Gather every line in the records below that contains the word "cell".
++++++++++++++++++++
Relaxed structures: CrRu3

Films of CrRu3 with (001) faces were cut to different thicknesses. Each has the bulk's composition, and bare surfaces. Indices refer to the conventional cell of the ordered crystal (Pmmn). On the hexagonal axes of the simpler crystal in which Cr and Ru aren't told apart, (001) is of the type {10-10}. The in-plane lattice was held at the bulk's, and all atoms relaxed.

CrRu3 (Pmmn), relaxed in r2SCAN:
{"group": "Pmmn", "origin": 2, "cell": {"a": 4.203, "b": 5.352, "c": 4.633}, "sites": [["Cr", "2a", 0.25, 0.25, 0.1621], ["Ru", "2b", 0.25, 0.75, 0.1594], ["Ru", "4e", 0.25, 0.5013, 0.6712]]}

CrRu3 (Pmmn), relaxed in r2SCAN+rVV10:
{"group": "Pmmn", "origin": 2, "cell": {"a": 4.194, "b": 5.337, "c": 4.62}, "sites": [["Cr", "2a", 0.25, 0.25, 0.1625], ["Ru", "2b", 0.25, 0.75, 0.1595], ["Ru", "4e", 0.25, 0.5013, 0.671]]}

The (001) surface of CrRu3 (Pmmn), 4.6 Å film, relaxed in r2SCAN:
8
Lattice="4.2031 0 0 0 5.3519 0 0 0 16.0355" pbc="T T F"
Ru 2.102 1.32 6.598
Ru 2.102 4.032 6.598
Ru 0 2.676 7.243
Cr 0 0 7.376
Cr 2.102 2.676 8.66
Ru 2.102 0 8.793
Ru 0 1.356 9.437
Ru 0 3.996 9.437

The (001) surface of CrRu3 (Pmmn), 4.6 Å film, relaxed in PBEsol:
8
Lattice="4.1922 0 0 0 5.3251 0 0 0 16.0355" pbc="T T F"
Ru 2.096 1.316 6.607
Ru 2.096 4.009 6.607
Ru 0 2.663 7.246
Cr 0 0 7.368
Cr 2.096 2.663 8.668
Ru 2.096 0 8.79
Ru 0 1.346 9.429
Ru 0 3.979 9.429

The (001) surface of CrRu3 (Pmmn), 4.6 Å film, relaxed in r2SCAN+rVV10:
8
Lattice="4.1948 0 0 0 5.3375 0 0 0 16.0355" pbc="T T F"
Ru 2.097 1.317 6.595
Ru 2.097 4.02 6.595
Ru 0 2.669 7.246
Cr 0 0 7.376
Cr 2.097 2.669 8.66
Ru 2.097 0 8.789
Ru 0 1.351 9.44
Ru 0 3.986 9.44

The (001) surface of CrRu3 (Pmmn), 9.2 Å film, relaxed in r2SCAN:
16
Lattice="4.2031 0 0 0 5.3519 0 0 0 20.6444" pbc="T T F"
Ru 2.102 1.334 6.56
Ru 2.102 4.018 6.56
Ru 0 2.676 7.253
Cr 0 0 7.353
Ru 2.102 0 8.73
Cr 2.102 2.676 8.729
Ru 0 1.347 9.505
Ru 0 4.005 9.505
Ru 2.102 1.329 11.139
Ru 2.102 4.023 11.139
Cr 0 0 11.915
Ru 0 2.676 11.915
Cr 2.102 2.676 13.291
Ru 2.102 0 13.392
Ru 0 1.342 14.084
Ru 0 4.01 14.084

The (001) surface of CrRu3 (Pmmn), 9.2 Å film, relaxed in PBEsol:
16
Lattice="4.1922 0 0 0 5.3251 0 0 0 20.6444" pbc="T T F"
Ru 2.096 1.327 6.582
Ru 2.096 3.998 6.582
Ru 0 2.663 7.27
Cr 0 0 7.352
Ru 2.096 0 8.744
Cr 2.096 2.663 8.743
Ru 0 1.34 9.512
Ru 0 3.985 9.512
Ru 2.096 1.323 11.132
Ru 2.096 4.002 11.132
Cr 0 0 11.902
Ru 0 2.663 11.9
Cr 2.096 2.663 13.292
Ru 2.096 0 13.375
Ru 0 1.336 14.062
Ru 0 3.989 14.062

The (001) surface of CrRu3 (Pmmn), 9.2 Å film, relaxed in r2SCAN+rVV10:
16
Lattice="4.1948 0 0 0 5.3375 0 0 0 20.6444" pbc="T T F"
Ru 2.097 1.33 6.565
Ru 2.097 4.007 6.565
Ru 0 2.669 7.26
Cr 0 0 7.356
Ru 2.097 0 8.734
Cr 2.097 2.669 8.735
Ru 0 1.344 9.509
Ru 0 3.994 9.509
Ru 2.097 1.325 11.135
Ru 2.097 4.012 11.135
Cr 0 0 11.909
Ru 0 2.669 11.91
Cr 2.097 2.669 13.288
Ru 2.097 0 13.385
Ru 0 1.339 14.079
Ru 0 3.999 14.079

The (001) surface of CrRu3 (Pmmn), 13.8 Å film, relaxed in r2SCAN:
24
Lattice="4.2031 0 0 0 5.3519 0 0 0 25.2534" pbc="T T F"
Ru 2.102 1.339 6.55
Ru 2.102 4.013 6.55
Ru 0 2.676 7.235
Cr 0 0 7.35
Ru 2.102 0 8.729
Cr 2.102 2.676 8.713
Ru 0 1.348 9.498
Ru 0 4.003 9.498
Ru 2.102 1.329 11.11
Ru 2.102 4.023 11.11
Cr 0 0 11.865
Ru 0 2.676 11.903
Ru 2.102 0 13.35
Cr 2.102 2.676 13.389
Ru 0 1.347 14.143
Ru 0 4.005 14.143
Ru 2.102 1.327 15.755
Ru 2.102 4.024 15.755
Cr 0 0 16.541
Ru 0 2.676 16.524
Cr 2.102 2.676 17.903
Ru 2.102 0 18.018
Ru 0 1.337 18.703
Ru 0 4.015 18.703

The (001) surface of CrRu3 (Pmmn), 13.8 Å film, relaxed in PBEsol:
24
Lattice="4.1922 0 0 0 5.3251 0 0 0 25.2534" pbc="T T F"
Ru 2.096 1.332 6.583
Ru 2.096 3.993 6.583
Ru 0 2.663 7.264
Cr 0 0 7.362
Cr 2.096 2.663 8.737
Ru 2.096 0 8.754
Ru 0 1.341 9.519
Ru 0 3.985 9.519
Ru 2.096 1.323 11.117
Ru 2.096 4.002 11.117
Cr 0 0 11.864
Ru 0 2.663 11.903
Ru 2.096 0 13.351
Cr 2.096 2.663 13.389
Ru 0 1.34 14.137
Ru 0 3.986 14.137
Ru 2.096 1.322 15.735
Ru 2.096 4.003 15.735
Cr 0 0 16.517
Ru 0 2.663 16.499
Cr 2.096 2.663 17.892
Ru 2.096 0 17.989
Ru 0 1.331 18.671
Ru 0 3.995 18.671

The (001) surface of CrRu3 (Pmmn), 13.8 Å film, relaxed in r2SCAN+rVV10:
24
Lattice="4.1948 0 0 0 5.3375 0 0 0 25.2534" pbc="T T F"
Ru 2.097 1.335 6.562
Ru 2.097 4.002 6.562
Ru 0 2.669 7.249
Cr 0 0 7.36
Ru 2.097 0 8.74
Cr 2.097 2.669 8.725
Ru 0 1.345 9.508
Ru 0 3.993 9.508
Ru 2.097 1.326 11.113
Ru 2.097 4.012 11.113
Cr 0 0 11.865
Ru 0 2.669 11.904
Ru 2.097 0 13.349
Cr 2.097 2.669 13.388
Ru 0 1.343 14.14
Ru 0 3.994 14.14
Ru 2.097 1.324 15.745
Ru 2.097 4.014 15.745
Cr 0 0 16.529
Ru 0 2.669 16.514
Cr 2.097 2.669 17.893
Ru 2.097 0 18.005
Ru 0 1.333 18.692
Ru 0 4.004 18.692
++++++++++++++++++++
ANSWER AREA —
Films of CrRu3 with (001) faces were cut to different thicknesses. Each has the bulk's composition, and bare surfaces. Indices refer to the conventional cell of the ordered crystal (Pmmn). On the hexagonal axes of the simpler crystal in which Cr and Ru aren't told apart, (001) is of the type {10-10}. The in-plane lattice was held at the bulk's, and all atoms relaxed.
{"group": "Pmmn", "origin": 2, "cell": {"a": 4.203, "b": 5.352, "c": 4.633}, "sites": [["Cr", "2a", 0.25, 0.25, 0.1621], ["Ru", "2b", 0.25, 0.75, 0.1594], ["Ru", "4e", 0.25, 0.5013, 0.6712]]}
{"group": "Pmmn", "origin": 2, "cell": {"a": 4.194, "b": 5.337, "c": 4.62}, "sites": [["Cr", "2a", 0.25, 0.25, 0.1625], ["Ru", "2b", 0.25, 0.75, 0.1595], ["Ru", "4e", 0.25, 0.5013, 0.671]]}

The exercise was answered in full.